In an interview with the BBC, England defends herself and fellow soldiers who posed Iraqi prisoners in degrading positions for photographs in 2004.

"Compared to what they do to us, that's like nothing," England says in the BBC video, referring to instances where Americans were decapitated, burned, dragged through the streets or hung from a bridge by insurgents. She likens the physical degradation that appears in the Abu Ghraib photos to the kinds of hazing that go on in American colleges and boot camps.

(AP/Washington Post)
"Similar humiliation tactics and physical exertion, you know, everybody goes through that stuff in boot camp in the military," she says.

England, whose biography was published in May, has popped up in the media several times in recent months. In June, she admitted to the Associated Press that she made some bad decisions, but says she was only following orders.

"We were just pawns," she told AP. "People were just playing us."

In April, the government released Bush administration documents sanctioning "enhanced interrogation techniques," causing some to sympathize with England's claim. But Christopher Graveline, who prosecuted England, says the Iraqis in the Abu Ghraib photos were common criminals, not terrorists.

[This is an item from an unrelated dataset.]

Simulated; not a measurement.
{"formula": "B8O", "space_group": "Cm", "property": "Seebeck coefficient against doping and temperature", "of": {"carriers": "electrons"}, "method": {"name": "Boltzmann equation at a constant relaxation time, on r²SCAN's bands with spin–orbit coupling", "program": "The DFT code and BoltzTraP2 26.3.1", "known_error": "In our only tests with gaps over 1 eV in r²SCAN, on three oxides and TiCoSb, whose gaps reach 2.2 eV, it fell short of all 14 measured coefficients, typically by a third."}, "notes": ["BoltzTraP2 interpolated the bands from 438 k-points that symmetry leaves distinct, and misses further points near the edges by about 1 meV.", "Each mass is that of one parabolic band with as many electrons and the same conductivity or Seebeck coefficient.", "The values without an axis are for grains of all orientations side by side. In so low a symmetry the axes are the conductivity's principal ones, which are found anew at each doping and temperature.", "While one sign of carrier conducts, the coefficient depends on how the relaxation time changes with energy, and not on its length. The second set of values has scattering in proportion to the density of states, which in doped crystals missed measurements by more, nearly always falling short, and sometimes had the wrong sign.", "The highest power factor is sought among the dopings of 10¹⁷ to 10²¹ per cm³ that give the coefficient the carriers' own sign, and leave the Fermi level within 0.5 eV of the gap.", "Doping only moves the Fermi level in the static crystal's bands, which is crude at 10²¹ per cm³. Phonon drag and polarons are left out, and whether the crystal can be so doped or so heated isn't calculated.", "The remaining notes are on the crystal's structure and ground state.", "The gap in r²SCAN is typically 20 to 30% too narrow, by our tests."], "structure": {"cell": {"a": 8.77, "b": 5.301, "c": 9.117, "beta": 110.2}, "sites": [["B", "2a", 0, 0, 0], ["B", "2a", 0.0739, 0, 0.655], ["B", "2a", 0.2031, 0, 0.9864], ["B", "2a", 0.3724, 0, 0.1438], ["B", "2a", 0.4973, 0, 0.4758], ["B", "2a", 0.5792, 0, 0.1527], ["B", "2a", 0.7053, 0, 0.4829], ["B", "2a", 0.8664, 0, 0.6534], ["B", "4b", 0.0023, 0.2204, 0.2065], ["B", "4b", 0.0751, 0.2609, 0.9216], ["B", "4b", 0.0768, 0.2349, 0.4134], ["B", "4b", 0.2022, 0.1659, 0.8186], ["B", "4b", 0.2068, 0.3305, 0.3138], ["B", "4b", 0.3672, 0.3344, 0.8245], ["B", "4b", 0.3714, 0.1698, 0.3094], ["B", "4b", 0.4949, 0.2373, 0.7179], ["O", "2a", 0.1029, 0, 0.5047], ["O", "2a", 0.4654, 0, 0.6264], ["O", "2a", 0.6107, 0, 0.0067]], "relaxed_in": "r²SCAN", "starting_structure": "a calculated one from the Materials Project"}, "values": {"net_doping_per_cm3": [1e+18, 1e+19, 1e+20, 1e+21], "seebeck_coefficient_microvolt_per_K": {"300 K": [-582, -385, -200, -70], "600 K": [-683, -486, -291, -118], "900 K": [-732, -534, -337, -149]}, "seebeck_coefficient_with_scattering_by_density_of_states_microvolt_per_K": {"300 K": [-509, -313, -132, -41], "600 K": [-620, -423, -232, -104], "900 K": [-695, -497, -303, -146]}, "seebeck_coefficient_by_axis_microvolt_per_K": {"best conducting": {"300 K": [-589, -392, -208, -82], "600 K": [-698, -500, -305, -130], "900 K": [-744, -546, -349, -158]}, "second": {"300 K": [-568, -370, -183, -33], "600 K": [-647, -449, -252, -68], "900 K": [-687, -489, -292, -101]}, "third": {"300 K": [-563, -366, -178, -22], "600 K": [-639, -441, -245, -58], "900 K": [-686, -488, -291, -111]}}, "conductivity_over_relaxation_time_1e18_per_ohm_m_s": {"300 K": [0.026, 0.26, 2.5, 18], "600 K": [0.02, 0.2, 2.0, 16], "900 K": [0.018, 0.18, 1.7, 15]}, "conductivity_over_relaxation_time_by_axis_1e18_per_ohm_m_s": {"best conducting": {"300 K": [0.052, 0.52, 5.1, 42], "600 K": [0.045, 0.45, 4.5, 40], "900 K": [0.042, 0.42, 4.1, 39]}, "second": {"300 K": [0.015, 0.15, 1.4, 7.3], "600 K": [0.0098, 0.098, 0.93, 5.7], "900 K": [0.007, 0.07, 0.67, 4.7]}, "third": {"300 K": [0.01, 0.1, 0.93, 4.4], "600 K": [0.0063, 0.062, 0.59, 3.3], "900 K": [0.0043, 0.043, 0.41, 2.8]}}, "fermi_level_above_the_conduction_band_bottom_eV": {"300 K": [-0.11, -0.05, 0.02, 0.14], "600 K": [-0.28, -0.17, -0.04, 0.12], "900 K": [-0.48, -0.3, -0.12, 0.1]}, "conductivity_mass_in_electron_masses": {"300 K": [1.1, 1.1, 1.1, 1.6], "600 K": [1.4, 1.4, 1.4, 1.7], "900 K": [1.6, 1.6, 1.6, 1.8]}, "seebeck_mass_in_electron_masses": {"300 K": [2.0, 2.0, 2.1, 2.4], "600 K": [2.2, 2.2, 2.2, 2.2], "900 K": [2.1, 2.1, 2.1, 2.0]}, "highest_power_factor_over_relaxation_time_1e10_W_per_m_K2_s": {"300 K": 11, "600 K": 25, "900 K": 35}, "doping_at_that_power_factor_per_cm3": {"300 K": 3e+20, "600 K": 5e+20, "900 K": 7e+20}, "seebeck_coefficient_at_that_power_factor_microvolt_per_K": {"300 K": -130, "600 K": -161, "900 K": -173}, "gap_of_these_bands_eV": 2.45}, "ground_state": {"method": "r²SCAN", "program": "dft", "energy_above_hull_meV_per_atom": 20, "magnetic_order": "none"}, "notes_on_the_results": {"notes": ["The bands have a gap of 2.45 eV, against a gap of 2.45 eV without spin–orbit coupling.", "Within 0.3 eV of their bottom, the conduction bands have minima at a point near k = (0, 0.55, 0) (2 valleys) and at the zone-boundary point k = (1, 0, −0.5) (one valley, 0.28 eV higher). Here k is in the reciprocal axes of the conventional cell. Valleys with a barrier of under 15 meV between them count as one."]}, "run_times": {"this_property": ["r²SCAN+SOC single point with band energies, 3 runs (27 atoms, 63 k-points): from 25 s (bands at 57 k-points) to 2.0 min (bands at 297 k-points) on 16 vCPUs, summing to 2.8 min.", "BoltzTraP2, band interpolation and Boltzmann transport (27 atoms, 16 bands, 438 irreducible k-points): 9 s on 4 vCPUs (AMD EPYC).", "BoltzTraP2, band interpolation and search for valleys (27 atoms, 16 bands, 438 irreducible k-points): 4 s on 4 vCPUs (AMD EPYC).", "Together these used 46 vCPU-minutes."]}}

"The idea that she and her colleagues were working somehow for military intelligence is not supported by fact," he says.

Today, England spends most of her days in seclusion, rarely leaving her West Virginia house except for short trips to the grocery store. She suffers from Post Traumatic Stress Disorder, depression and anxiety and worries most about being a good mother to her 4-year-old son Carter, whose father, Charles Graner, took the Abu Ghraib photos.